Lemuel Haynes was born on July 18, 1753 in Connecticut. He was abandoned by his parents when he was just five months old. Haynes was raised in indentured servitude by the Rose family in Massachusetts. The Roses treated Lemuel as one of their own children, including instruction in Christianity and family worship. When his indenture ended, Haynes joined as a Minuteman and, in October 1776, joined the Continental Army. Lemuel served until November 1776, when he contracted typhus and was relieved of duty. After the American Revolution, Haynes demonstrated his interests and talents for theol­ogy and ministry. “Haynes was a determined, self-taught student who pored over Scripture until he could repeat from memory most of the texts dealing with the doctrines of grace.” Haynes began his formal training by studying Greek and Latin with two clergymen and was licensed to preach in 1780. Five years later, he became the first African-American ordained by any religious body in America. In 1804, Middlebury College awarded Haynes an hon­orary Master’s degree, the first for an African American. He began his life of ministerial work as a founding member and pastor to the church in Middle Granville, Massachusetts. He served in Middle Granville for five years, and then he was ordained by the Association of Ministers in Connecticut. Haynes completed his ordination in 1785 while serving a church in Torrington, Connecticut. However, he was never offered the pastorate of that church due to racial prejudice and resentment among churches in the area. In 1783, Haynes married twenty-year-old Elizabeth Babbit, a white schoolteacher and member of his congregation. The couple went on to have ten children between 1785 and 1805. In 1788 Haynes left the Torrington congregation and accepted a call to pastor in Vermont, where he served an all-white congregation for thirty years—a relationship between pastor and congregation rare in Haynes’s time and today. During his time teaching in Vermont, the church grew from forty-two congregants to three hundred and fifty.

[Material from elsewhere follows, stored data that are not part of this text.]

Calculated properties

Within DFT-PBEsol, CaGa2Se4 in #66 is found to have an electron band mass of 0.34 m_e.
First-principles data

| Crystal | Method | Remark | Theoretical Tauc gap [eV] | Refractive index at 633 nm |
|---|---|---|---|---|
| a-Si<sub>0.65</sub>Sr<sub>0.16</sub>Ge<sub>0.1</sub>Mg<sub>0.09</sub>O<sub>1.75</sub> | r2SCAN with HSE06's shift | a learned potential made the glass | 5.80 | 1.566 |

Simulation summary

We ran r2SCANh on Zn₂GaPN₄ (space group I4̄) and found that its calculated band gap Eg is 3.72 eV. We ran HSE on NaYCl4 (space group P2/m) and found that its calculated band gap Eg is 5.50 eV. When SrFe₂F₆ (space group C2/c) is calculated with r2SCAN+U, the crystal density is 3.91 g/cm^3. When W₄MnFeB₄ (space group P4/m) is calculated with r2SCAN with spin-orbit coupling, self-consistent, the MCA constant K from self-consistent r2SCAN calculations is -1.80 MJ/m³ and the MCA energy per magnetic atom calculated self-consistently with r²SCAN is -0.592 meV. We ran r2SCAN+rVV10 on RbCaSb (space group P4/nmm) and found that its total magnetic moment per atom is 0.00 Bohr magnetons per atom. We ran r2SCAN+rVV10 on Cs₂Mn₃Te₄ (space group C222) and found that its calculated band gap Eg is 1.59 eV. When NaMnSeS (space group Pmmn) is calculated with r²SCAN, the highest magnetic moment on any atom is 3.67 μB, the volume magnetization μ0M is 0.00 T and the energy gain of the FM state over the most stable alternative spin configuration is -77 meV per magnetic atom. We ran r²SCAN on ReIr₃ (space group Pm3̄m) and found that its calculated band gap Eg is 0.00 eV. We ran GW (G₀W₀@r2SCAN) on defect chalcopyrite CdAl2Se4 (space group I-4) and found that its calculated band gap Eg is 3.71 eV. In experiments on it, the band gap is 3.08 eV (13 K, optical energy gap). When ScVFe₄Si₄ (space group Pmc2₁) is calculated with r²SCAN, the calculated band gap Eg is 0.00 eV. When SrCr(BO3)2 (space group R-3) is calculated with r2SCAN+rVV10, the E_form is -2.69 eV/atom. We ran r2SCAN+rVV10 on CsNaPbO₃ (space group C2/c) and found that its shear modulus G is 20 GPa and its modulus of elasticity is 53 GPa.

DFT results

With r2SCAN, we obtain for trigonal Sn$_{2}$NbSe$_{2}$Te$_{4}$ in P3m1 an electronic density of states near the Fermi level (within about 0.2 eV) of 0.734 states/eV per atom.
With PBEsol, we obtain for Fe3Pd2Ni in C2/m (at 9 GPa) an electronic density of states near the Fermi level (within about 0.2 eV) of 0.666 states/eV per atom, a spin polarization P close to the Fermi level of -57.80 % and a maximum spin magnetic moment on a single atom of 2.779 μ_B.
Calculations on hexagonal MoReP$_{2}$ in P6$_{3}$/mmc with LDA yield an electronic density of states near the Fermi level (within about 0.2 eV) of 0.377 states/eV per atom.
Calculations on rhombohedral MoW$_{4}$Ta$_{2}$ in R$\bar{3}$m with LAK yield an electronic density of states near the Fermi level (within about 0.2 eV) of 0.350 states/eV per atom.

Computed values

- orthorhombic CaAgZnSi2 (space group F222), ordered I-4m2 structure: r2SCAN N(E) within ~0.4 eV of EF 0.191 states/eV per atom
- Ba2IrInO6 (space group C2/m): vdW-DF-C09 maximum atom-resolved spin moment 1.013 Bohr magnetons
- orthorhombic Ba3BiAs4 (space group Immm): HSE06 incompressibility 41 GPa
- tetragonal HgMg4S5 (space group I-4), +1.5% [110] uniaxial strain: HSE06 electron band mass 0.28 m_0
Calculated properties

Formula, Case, Method, Remark, Charge-transition level (+4/+3) above the valence band edge of bixbyite In2O3 [eV], Charge-transition level (+3/+2) above the valence band edge of bixbyite In2O3 [eV], Charge-transition level (+2/+1) above the valence band edge of bixbyite In2O3 [eV]
amorphous Al2O3/bixbyite In2O3(001) heterostructure containing a near-interface W_In center with extra H, "3.7 Å from interface 1, on the bixbyite In2O3 side", TASK, one site in one model; the passivant doesn't stay bonded at the defect; the same calculation in HSE06 missed its lab check, 1.58, 2.21, 2.55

Calculated properties

| compound | symmetry | theory | root-mean-square Fermi velocity [10⁵ m/s] | plasma frequency along a [eV] | plasma frequency along b [eV] | plasma frequency along c [eV] |
|---|---|---|---|---|---|---|
| cubic VMn3Co4 | Im-3m, cubic | r²SCAN | 4.16 | 3.26 | 3.26 | 3.26 |
| YRu2 | P63/mmc | r²SCAN | 3.19 | 3.71 | 3.71 | 4.36 |
| cubic TaRu3 | Pm-3m, cubic | r²SCAN | 5.96 | 7.90 | 7.90 | 7.90 |
| tetragonal PaCo2Si2 | I4/mmm, tetragonal | r²SCAN | 3.43 | 2.89 | 2.89 | 3.76 |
Calculated properties

r2SCAN+D3(BJ)-ATM gives calcium indium selenide (CaIn₂Se₄) (I422) (remark: doubtful) a me* of 0.35 mₑ. SOGGA predicts that potassium actinium lanthanum sulfide (K₂AcLaS₄) (P2/m) (remark: doubtful) has a me* of 0.63 mₑ. LDA gives copper scandium indium oxide (Cu₃ScIn₂O₆) (C2/m) a me* of 0.63 mₑ. HSE03 predicts that MgAgAlTe3 (Cm) has a me* of 0.18 mₑ. r2SCAN+D3(BJ) gives Y2LuF3Br6 (C2/m) a me* of 0.74 mₑ. GGA-PBEsol gives cesium cadmium thallium chloride (CsCdTlCl₆) (P312) a me* of 1.00 mₑ. AK13 predicts that chalcopyrite ZnSiN₂ has a me* of 0.35 mₑ. EV93 gives ScNbO4 (C2/m) a me* of 1.09 mₑ.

Calculated properties

Ga3B5N5As3 (P3m1)
functional: r²SCAN+rVV10
E_f: 0.14 eV per atom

formula & system & method & remark & nuclear quadrupole coupling constant C_Q of ⁷¹Ga [MHz] & η (EFG) \\
\hline
InGaZnO4 (amorphous, low density, 5.53 g/cm³) & Ga atom (bonded to 4 O; to 5 O without the defect; 2.43 Å from the defect) at an O vacancy (charge +2; the missing O was bonded to 2 Ga and 2 Zn; nearest metals Zn at 2.1 Å, Ga at 2.3 Å, Ga at 2.4 Å, Zn at 2.4 Å and Ga at 2.9 Å) & r2SCAN & such values missed their lab check; a learned potential made the glass & 11.6 & 0.17 \\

With DFT (PBEsol), we obtain for BeZn$_{3}$Te$_{4}$ (space group P$\bar{4}$3m) a low-frequency dielectric constant of 10.7.
Calculations on NaSr$_{2}$AcTe$_{4}$ (space group P2/m) with HSE06 hybrid DFT yield a length of lattice vector a of 8.113 angstrom, a b of 4.749 angstrom, a lattice parameter c of 8.159 angstrom, a density ρ of 5.224 g/cc, a mean nearest-neighbour (NN) spacing of 3.299 angstrom and a β (conventional cell) of 108.9 deg.
Calculations on NaLiCuPS$_{4}$ (space group I$\bar{4}$) (-1.6% biaxial strain parallel to (001)) with HSE06 hybrid DFT yield a calculated min. direct gap of 3.583 eV.
With DFT (PBEsol), we obtain for NbIrGe (space group P$\bar{6}$m2) (remark: without LO-TO splitting) a highest phonon wavenumber at q = 0 (without LO–TO splitting) of 260 1/cm.
With r2SCAN meta-GGA, we obtain for Cs$_{2}$AgCl (space group P4/mmm) a softest optical mode frequency at q = 0 (negative if unstable) of 40.52 1/cm.
With DFT (PBEsol), we obtain for In4S3 (space group R-3m) a formation energy from the elements of -0.40 eV atom⁻¹.
With optB88-vdW, we obtain for Lu$_{5}$N$_{4}$ (space group R$\bar{3}$m) (remark: doubtful: it includes the strain energy of another functional's geometry) a formation energy from the elements of -1.86 eV atom⁻¹.
Calculations on InGaP2 (space group P3m1) (-2.25% uniaxial strain along [1-100]) with r2SCAN meta-GGA yield an average lateral strain of 0.549 %.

Computed values

[r²SCAN] Si in #227, under (110)[1-10] shear, all other stress components relaxed: volume strain εV under 1.4% applied shear strain = 0.0 %, volume strain εV under 3.5% applied shear strain = 0.0 %, volume strain εV under 7% applied shear strain = -0.1 %, volume strain εV under 10.5% applied shear strain = -0.3 %, volume strain εV under 14% applied shear strain = -0.5 %, volume strain εV under 17.5% applied shear strain = -0.9 %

Computed values

[PBEsol+D3] Au2CuAgIn8 in I4/mmm (remark: doubtful: it includes the strain energy of another functional's geometry): energy of mixing from AuCuIn4 and AuAgIn4 in the P4/mmm structure = -1.276 meV/atom
[vdW-DF-cx] ZrTiV₂Si₂ in P4mm: density of states within about 0.2 eV of the Fermi level = 0.513 states/eV per atom
[hybrid DFT (HSE06)] RhPt5 in C2/m: volume = 14.9 Å³/atom
[TASK] rock-salt BaTe in Fm-3m: calculated band gap = 3.00 eV
[hybrid DFT (HSE06)] CsPdH3 in P63/mmc: energy of formation = -0.23 eV/atom
[DFT (PBEsol)] BaEu4La in P4/mmm (remark: without LO-TO splitting): top optical phonon = 93 cm-1
[r2SCAN+D3(BJ)] ZnHfO3 in R3c: hole mass (harmonic mean over directions) = 2.806 m_e
[DFT (PBEsol)] HfIr₂In in P4/mmm: elastic constant C13 = 176.8 GPa, elastic constant C33 = 344.7 GPa, elastic constant C44 = 93.40 GPa, Drude plasma energy (mean over directions) = 4.585 eV, Drude plasma energy (in the basal plane) = 2.422 eV, Drude plasma energy (along c) = 7.164 eV
[SevenNet-0 (machine-learned potential)] Hf₂NiAu in P4mm: volume = 18.0 Å³/atom
[hybrid DFT (HSE06)] potassium dichloroargentate(I) in R3̄m: calculated smallest direct gap = 5.269 eV
[DFT-LDA] HfZrN₂O in I4mm (remark: doubtful: it includes the strain energy of another functional's geometry): energy of formation = -2.50 eV/atom
[DFT (PBEsol)] In7P4Sb3 in R3m: energy of formation = -0.09 eV/atom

Calculated properties

We ran r²SCAN+rVV10 on β-LiGaO2 and found that its density-of-states mass of the electrons is 0.41 mₑ, its electron mass in the lightest direction is 0.41 mₑ, its electron mass in the heaviest direction is 0.44 mₑ, its electrons' distance to the next band at their edge is 3.45 eV, its density-of-states mass of the holes is 2.38 mₑ and its hole mass in the lightest direction is 0.91 mₑ.

We ran r2SCAN on orthorhombic Ba1 Cu5 S4 (space group Imm2, #44) and found that its calculated band gap is 0.00 eV.

We ran PBEsol barriers and modes in the five-frequency model on Hf impurity in Rh at 750 °C and −0.8 GPa (remark: positive pressure is hydrostatic tension) and found that its log10 of the solute's D in cm²/s is -20.83.

We ran VASP (LDA) on Si:As (27 nm, 3.6×10¹⁹ cm⁻³) on Si:Al (1×10¹⁸ cm⁻³) annealed at 1000 °C for 320 s and found that its drive-in is 21.0 nm, its sheet resistance is 864 Ω/sq, its slope at the junction is 5.26 nm/decade and its active dopant at the surface is 3.09 10¹⁹ cm⁻³.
Computed values

Calculations on AlSe4SiY2 (No. 164) with HSE06 yield a theoretical band gap of 0.97 eV.

With r2SCAN, we obtain for LaNiSi (P213) a theoretical band gap of 0.00 eV. In the lab, LaNiSi (I41md) shows a band gap of 0 eV (a metal, no gap).

With r2SCAN, we obtain for NaReN2 (P-6m2) a theoretical band gap of 0.24 eV.

With r2SCANh, we obtain for Sr8Ag7Cu(AsO4)8 (C2) a theoretical band gap of 2.00 eV.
Calculated properties

crystal; symmetry; case; theory; remark; specific surface energy [J/m^2]
ZnPd2Fe(110) surface; P4/mmm; film thickness 5.9 Å; HSE06 hybrid DFT; doubtful: it includes the strain energy of another functional's geometry; 1.35
Mg2GeSiO6(010) surface; P21/c; film thickness 10.1 Å; MS0; doubtful: it includes the strain energy of another functional's geometry; 1.39
In5PAsSb3(010) surface; Imm2; film thickness 8.9 Å; DFT (PBEsol); -; 0.46
CuPd2Ca2(100) surface; Immm; film thickness 4.2 Å; r2SCAN meta-GGA; -; 1.07
Pt4V(110) surface; I4/m; film thickness 4.3 Å; HSE06 hybrid DFT; doubtful: it includes the strain energy of another functional's geometry; 2.35
PbK2SeTe(010) surface; P21/m; film thickness 6.8 Å; DFT (PBEsol); -; 0.25
ZnPt5Ta4(101) surface; P4/mmm; film thickness 11.1 Å; HSE06 hybrid DFT; doubtful: it includes the strain energy of another functional's geometry; 2.69
CuThPO(100) surface; P4/nmm; film thickness 7.7 Å; MACE-MPA-0 (machine-learned potential); -; 1.20
Al4Ni(110) surface; I4/mmm; film thickness 3.9 Å; SOGGA; -; 1.62
GaCsP(100) surface; Immm; film thickness 7.7 Å; DFT-LDA; doubtful: it includes the strain energy of another functional's geometry; 0.77
Co2Nb(10-10) surface; P63/mmc; film thickness 12.2 Å; DFT (PBEsol); -; 2.96
InSc2N3(100) surface; P4/nmm; film thickness 9.6 Å; HSE06 hybrid DFT; -; 2.47
Pt2Pd2Sn; C2/m; (110) surface, 10.2 Å film; PET-OMat-S (machine-learned potential); -; 1.55
CdPb3SSe3(010) surface; Cm; film thickness 8.4 Å; DFT-LDA; doubtful: it includes the strain energy of another functional's geometry; 0.43
Al3AuSc2(10-10) surface; P63/mmc; film thickness 4.6 Å; PET-OMAD-S (machine-learned potential); -; 1.35
Hf2TiCrN4; I-4m2; (100) surface, 8.8 Å film; SevenNet-0 (machine-learned potential); -; 1.07
NbYAsO(100) surface; P4/nmm; film thickness 3.9 Å; r2SCAN meta-GGA; -; 1.40
PtY2Te(11-20) surface; R-3m; film thickness 4.1 Å; HSE06 hybrid DFT; doubtful: it includes the strain energy of another functional's geometry; 0.86
hexagonal Fe3Ge(10-10) surface; -; film thickness 8.8 Å; MACE-MPA-0 (machine-learned potential); -; 1.45
CuCd2GaS4; Cm; (010) surface, 5.8 Å film; HSE06 hybrid DFT; -; 0.36
Au5Cu4Ge; P4/mmm; (101) surface, 9.2 Å film; HSE06 hybrid DFT; doubtful: it includes the strain energy of another functional's geometry; 1.04
WTa2(11-20) surface; P-3m1; film thickness 9.1 Å; optB88-vdW; doubtful: it includes the strain energy of another functional's geometry; 2.79
Ir5CuAl4; P4/mmm; (110) surface, 8.4 Å film; HSE06 hybrid DFT; doubtful: it includes the strain energy of another functional's geometry; 2.49
In2IrBa(001) surface; Cmcm; film thickness 4.0 Å; HSE06 hybrid DFT; doubtful: it includes the strain energy of another functional's geometry; 0.83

Amanda Berry Smith was an evangelist, missionary, and founder of an orphanage for African American children.  Amanda was born into slavery in 1837 in Long Green, Maryland, to parents Samuel and Miriam, who were held on adjacent farms. Eventually, her father was able to work for wages at night to purchase freedom for himself and his family.  Amanda attempted to pursue formal education but could not because a school was not available or it was extremely difficult for an African American child to get a proper education in a white school. At thirteen, Amanda left home to work as a live-in domestic and began attending a Methodist church.  In 1854, she married Calvin Devine and gave birth to a daughter, Mazie. Calvin enlisted in the Union Army but never returned home.  In 1855, Amanda was severely ill and dreamed that she was preaching at a camp meeting. When she recovered, she was converted. In 1865, Amanda Berry married James Smith with the dream of becoming a minister’s wife to be able to pursue her dream. Unfortunately, James never became a minister. After his passing, Amanda began to preach and sing at holiness camp meetings and became very popular for both of these talents. In 1878, Amanda Berry Smith traveled to preach in Great Britain, India, and Liberia for eight years. Her time in Africa was particularly difficult, specifically due to illness. When she returned to the U.S. in 1899, she pursued her long-time dream of educating African American children by founding the Amanda Smith Orphanage and Industrial Home for Abandoned and Destitute Colored Children in Illinois.

In Topeka, Kansas, an African American newspaper editor, Nick Chiles, announced his candidacy for the United States Senate. Although a black person had not occupied a Senate seat in over 40 years—and would again for 40 more years— Chiles had grown frustrated with Kansas’ current senator’s unwillingness to fight for the voting rights of black people. Chiles’ campaign platform included eight factors, most of them focused on ending segregationist control of the government, re-enfranchising African Americans, and guaranteeing all workers a living wage. It also included a factor that showed the foundation for his claims: “The Holy Bible for my Guide.” However, the Chiles had set up shop in Topeka, Kansas, and he was best known for engaging in one of the greatest evils a late 19th-century Protestant could imagine: the liquor trade. By the 1890s, white newspapers in Topeka were ablaze with complaints of the “notorious negro joints” who was “never punished for the crime.” Chiles later established a more positive reputation through various measures, including voicing his religious perspectives. He joined Topeka’s St. John AME congregation in 1910. While Chiles was a complex figure who “could pose on four sides of everyone question, and come out unscathed,” there was at least one consistent theme and common ground with opposition in Chiles’s lifelong anti-racism activism: belief in Christ and the pursuit of Christian principles.